Constants Tab Constants are fixed values that can be used either in the function expression or in parameter initialization code. You should enter a value for a constant in the Value column if you have defined it in the previous page. Hidden for Python functions as it is assumed that constants will be defined in the Python Function box.
Integrand Tab This is only available when Include Integration During Fitting is selected in the Name and Type page. In this tab, you can map the fitting variables and parameters with elements of the integrand, including lower limit, upper limit, and integrand arguments. After mapping the fitting variables, the corresponding expression for the integration will show at the top of this tab. Click the Insert button to insert this expression into the Function Body text box.

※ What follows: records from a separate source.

Calculated properties

Calculations on an O atom (bonded to 2 In and 1 Zn; 3.97 Å from the defect) at interstitial H (charge -1; as H on metal; nearest metals Zn at 1.6 Å, Ga at 2.0 Å, Zn at 2.2 Å, Zn at 2.8 Å and Ga at 2.9 Å) in a-InGaZnO4 cooled at a rate of 3 × 10¹² K/s with r2SCAN (remark: such values missed their lab check; a learned potential made the glass; usually not the lowest form at this charge) yield a quadrupole coupling C_Q of ¹⁷O of 4.28 MHz and a field-gradient asymmetry η of 0.81.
Calculated properties

a 5-layer stack of MoS2 in AbA BcB CbC BcB CbC stacking, sites lettered from the bottom, anions in capitals / DFT-LDA (remark: not checked against measurements) / unit-cell parameter frozen at the single-layer value: 3.120 Å / change in electrostatic potential from the bottom vacuum to the top vacuum: -83.6 mV / out-of-plane 2D polarization (positive upward): -0.740 pC/m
Within r2SCAN meta-GGA, HfO₆TeZn (P3̄1c) is found to have an electrons per atom (filled shells, Zn 3d) of 10, a band centre from the valence band top (filled shells, Zn 3d) of -4.11 eV, an electrons per atom (filled shells, Hf 5d) of 1.6, a band centre from the valence band top (filled shells, Hf 5d) of -3.20 eV, an electrons per atom (filled shells, Te 5s) of 0.7 and a band centre from the valence band top (filled shells, Te 5s) of -9.18 eV.

Within r²SCAN+U, F₆LiMnV (P4₂nm) is found to have a shear modulus of 28.4 GPa, a Young's modulus of 75.8 GPa, a Poisson ratio of 0.33, a density of 3.59 g/cm³, a hydrostatic bulk modulus of 75.4 GPa and a universal anisotropy index of 1.3. Experiment gives F6LiMnV (trigonal, LiMnGaF6 type, P321) a density of 3.705 g/cm³ (X-ray density).

B₆MnO₁₈Sr₆Y (P1̄) was studied in r²SCAN+U shifted to the HSE06 gap, where its refractive index at long wavelengths equals 1.74, its electronic permittivity equals 3.02, its refractive index at 589 nm equals 1.76, its birefringence at long wavelengths equals 0.062, its birefringence at 589 nm equals 0.076 and its Abbe number equals 41.

The 119Sn Mössbauer spectrum of Tb3Cu4Sn4 (Immm) was studied in r2SCAN meta-GGA, where its mean isomer shift against CaSnO3 or SnO2 equals 1.68 mm/s.

Within r2SCAN meta-GGA, AgCo₃Pd₂Se₈ (R3m) is found to have a mean interband ε2 from 800 to 2500 nm of 22.

Within r²SCAN+rVV10, C₁₄H₁₆N₂S (P1̄) is found to have a calculated band gap of 3.22 eV.

Within r²SCAN+U, FeMg₁₄O₁₆Sr (Pmmm) is found to have a net magnetic moment of 0.00 μB per atom.

Within r2SCAN meta-GGA, O₁₂Rb₂W₃Zr (C2) is found to have an energy above hull of 0.0 meV/atom, a cohesive energy of 6.23 eV/atom, a density of 5.81 g/cm³ and a formation energy with spin-orbit coupling of -2.598 eV/atom.

Within r2SCAN meta-GGA, Ga₆Rh₇Zr₄ (Im3̄m) (remark: metallic, and in good metals electrons carry most of the heat) is found to have a bulk over shear modulus of 2.37, a longitudinal sound speed of 5.44 km/s, a transverse sound speed of 2.83 km/s, a mean sound speed of 3.17 km/s, a Debye temperature of 374 K and a minimum lattice thermal conductivity of 0.97 W/(m K).

Ba₂LuCmO₆ (Fm3̄m) was studied in r2SCAN meta-GGA, where its electrons per atom (filled shells, Ba 5p) equals 5.9, its band centre from the Fermi level (filled shells, Ba 5p) equals -12.07 eV, its electrons per atom (filled shells, Lu 5d) equals 1.3, its band centre from the Fermi level (filled shells, Lu 5d) equals -3.38 eV, its electrons per atom (filled shells, Lu 4f) equals 13.9 and its band centre from the Fermi level (filled shells, Lu 4f) equals -2.55 eV.

Within r²SCAN+U, OTi (Cm) is found to have a nearest neighbours (Ti–O) of 1.98 Å.

Fe₃Mg₃O₁₆P₄ (P1) was studied in r²SCAN+U, where its mean electron effective mass equals 27.00 electron masses.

FFB Function Body middle notPy.png
FFB Function Body middle Py.png

Python Function Define the Python function in this box. All necessary Python code, including supporting packages, independent variables, parameters, etc. must be defined here. For speed reasons, we recommend that you use vectorial Python fitting functions.
  • Independent variables, as listed on the Variables and Parameters page, are passed as a Python list.
  • Parameters, as listed on the Variables and Parameters page, are passed as a Python float.
  • Optional numeric literals are passed as a Python float.

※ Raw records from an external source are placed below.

Simulation summary

- MgO, boron interstitial (B$_\text{i}$), +3 charge state, excluding phonon scattering by free carriers: PBEsol (partly with r²SCAN force constants) + T-matrix and Boltzmann transport (remark: the same calculation in r2SCAN missed its lab check on dopants that give free carriers; the defect's scattering is probably a little low) lattice thermal conductivity (LTC) with 1 × 10^17 defects/cm^3 at T = 300 K 54.2 W m⁻¹ K⁻¹, phonon thermal conductivity at 300 K and a defect density of 1 × 10¹⁸ cm⁻³ 53.8 W m⁻¹ K⁻¹, lattice heat conductivity for 1 × 10¹⁹ defects per cubic centimeter at 300 K 50.7 W m⁻¹ K⁻¹, phonon thermal conductivity at 300 K and a defect density of 1 × 10²⁰ cm⁻³ 35.2 W m⁻¹ K⁻¹, lattice thermal conductivity (LTC) with 1 × 10^21 defects/cm^3 at T = 300 K 15.7 W m⁻¹ K⁻¹
- MoP (P-6m2), free-standing 4.93 nm thick (0001) film, 31 atomic layers, both faces Mo-terminated, 300 K, current along [1-100]: PBEsol + non-self-consistent spin-orbit coupling on rescaled r²SCAN geometries (remark: not checked against measurements) ballistic Landauer conductance per width 38.1 G₀/nm, area-normalized ballistic conductance 0.602 ×10¹⁵ S/m², ballistic conductance per unit area relative to bulk 0.973, conductivity normalised by its bulk value at the same constant τ 0.768
- isolated neutral S–Te atom pair, lowest state found, a positive value means Te is the positive end of the dipole: scalar-relativistic r²SCAN dipole moment at a separation of 1.3 Å -0.50 D, dipole moment at a separation of 1.4 Å -0.38 D, dipole moment at a separation of 1.5 Å -0.15 D, dipole moment at a separation of 1.6 Å 0.12 D, dipole moment at a separation of 1.8 Å 0.68 D, dipole moment at a separation of 2 Å 1.14 D
- hydroxylated low-cristobalite SiO$_2$(101) with 4.9 non-geminal silanols per nm², etch step (*O)2(*S)SiF + H(g) → (*O)(*S)SiF• + *OH (H• breaking the Si-O back bond, from the O side; S in place of one of the site's O neighbours), 1.63 nm² supercell: ωB97M-V//r²SCAN+rVV10 (remark: not checked against measurements) pre-reaction adsorption energy, negative for a bound state 0.03 eV, reaction energy from the separated reactants to the product 0.88 eV, E$_{rxn}$ at the lowest-energy site found, separated reactants → product 0.72 eV
- gas-phase dissociative ionization e⁻ + PhEt → C8H9⁺ (SMILES C[CH]c1ccccc1) + H + 2 e⁻, parent molecule: ethylbenzene: ωB97M-V//ωB97X-D3(BJ) thermodynamic energy threshold E$_{thr}$ at 0 K 10.43 eV
- CH$_3$CHCHC(ads) → CH$_3$CCHC(ads) + H(ads) on the Rh(111) surface: optB88-vdW//rev-vdW-DF2 (remark: the same calculation in rev-vdW-DF2 missed its lab check) transition-state energy relative to the adsorbed reactant 0.67 eV
- silicon (100) surface in the 2×1 reconstruction with one hydrogen atom bonded to each dimer atom, C atom (in C5H5Co; bonded to H, 2 C and Co; one of 5 alike) of the adsorbed product of the step Si-H* + CoCp2 → Si-Co(C5H5)* + CpH, θ = 0.85 nm⁻²: PBEsol ΔSCF on r²SCAN+rVV10 geometries (remark: not checked against measurements; the product may have lower forms; less sure, as electrons probably drifted into a level that the hole pulls down) shift in C 1s core ionisation energy relative to carbon attached to 4 H in CH$_4$ gas -1.43 eV
- rutile SnO2 (P42/mnm), Mg on Sn's site, charge 0, spin 1, about C2v symmetry, nucleus: Sn with 6 O at 2.05 to 2.08 Å, 4.82 Å from the atom with the most spin, mean of 4 alike: HSE06 (remark: the isotropic part lacks core polarization) tin-119 hyperfine tensor eigenvalue with the smallest absolute value 5.98 MHz, A(¹¹⁹Sn) principal value (middle in magnitude) 7.06 MHz, A(¹¹⁹Sn) principal value (largest in magnitude) 7.15 MHz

Arguments can appear in any order. Every Python function in the function call must return a Python list whose size must be the same as the size of the input Python list(s) representing the independent variable(s).

When the equation has multiple dependents, it is also possible to have one equation containing a Python function call which returns a tuple of lists -- one for each independent variable. This way, only one Python call is made for the calculation of all dependent variables. All lists in the returned tuple must (a) be of the same size and (b) must be the same size as the input list(s) of independent variable(s). In this case the function body (see next) would take the following form:

(dep1, dep2, ...) = pyfuncname(indep1, indep2, ..., param1, param2, ..., numericliteral1, numericliteral2,...);

Note that LabTalk is not used for getting function values; instead, direct calls to Python are made.

Function Body The Name and Type page lists seven function types, each with its own function body format. To ensure that the fitting function is correctly formatted, follow the hints in the left panel, or read the instructions on the Name and Type page. Note that when function model is implicit, it is required to write the function body as f=g(x,y) instead of 0=g(x,y), where f is the estimate.
Treat All Numbers as Double This check box is available when OriginC has been selected in the Name and Type page. When Treat All Numbers as Double is selected, all numbers are treated as double precision types. For example, when selected, “1/2” returns as “0.5”. When not selected, “1/2” returns as “0”.
Use Derivatives This is only available when OriginC has been selected in the Name and Type page. Select this check box to specify expressions for derivatives for all parameters. Specifying derivative expressions can increase the speed of fitting. Use d_VarName to represent the derivative variables.

See:Specifying Partial Derivative of Parameters

Open Code Builder Button Ffb open codebuilder.png This is only available when OriginC has been selected in the Name and Type page. Click the button to edit the function body in Code Builder. For more details, please refer to Editing the Function in Code Builder.
Quick Check Use Quick Check to check the validity of a function. Enter parameter values in the Initial Value column in the table, and then enter values for independent variables in the edit box. Press the Ffb evaluate.png button to view the output values of dependent variables.

If there are errors in your function body, or if you specified inappropriate input values for parameters or variables, the output box will display a missing value and an appropriate error message.

Quickly modify Parameters and/or Constants

Right click on the table box area of the Parameters tab/Constants tab to bring up the context menu.

  • Add: Add a new row in the table.
  • Rename...: Only available when the mouse cursor focuses on certain row. It will open the Parameter Renaming (in the Parameters tab) or Constant Renaming (in the Constants tab) dialog to change the name of the intended Parameter/Constant.
  • Delete: Delete a row of the table. Note that this option in the Parameters tab is not available when there is only one parameter left.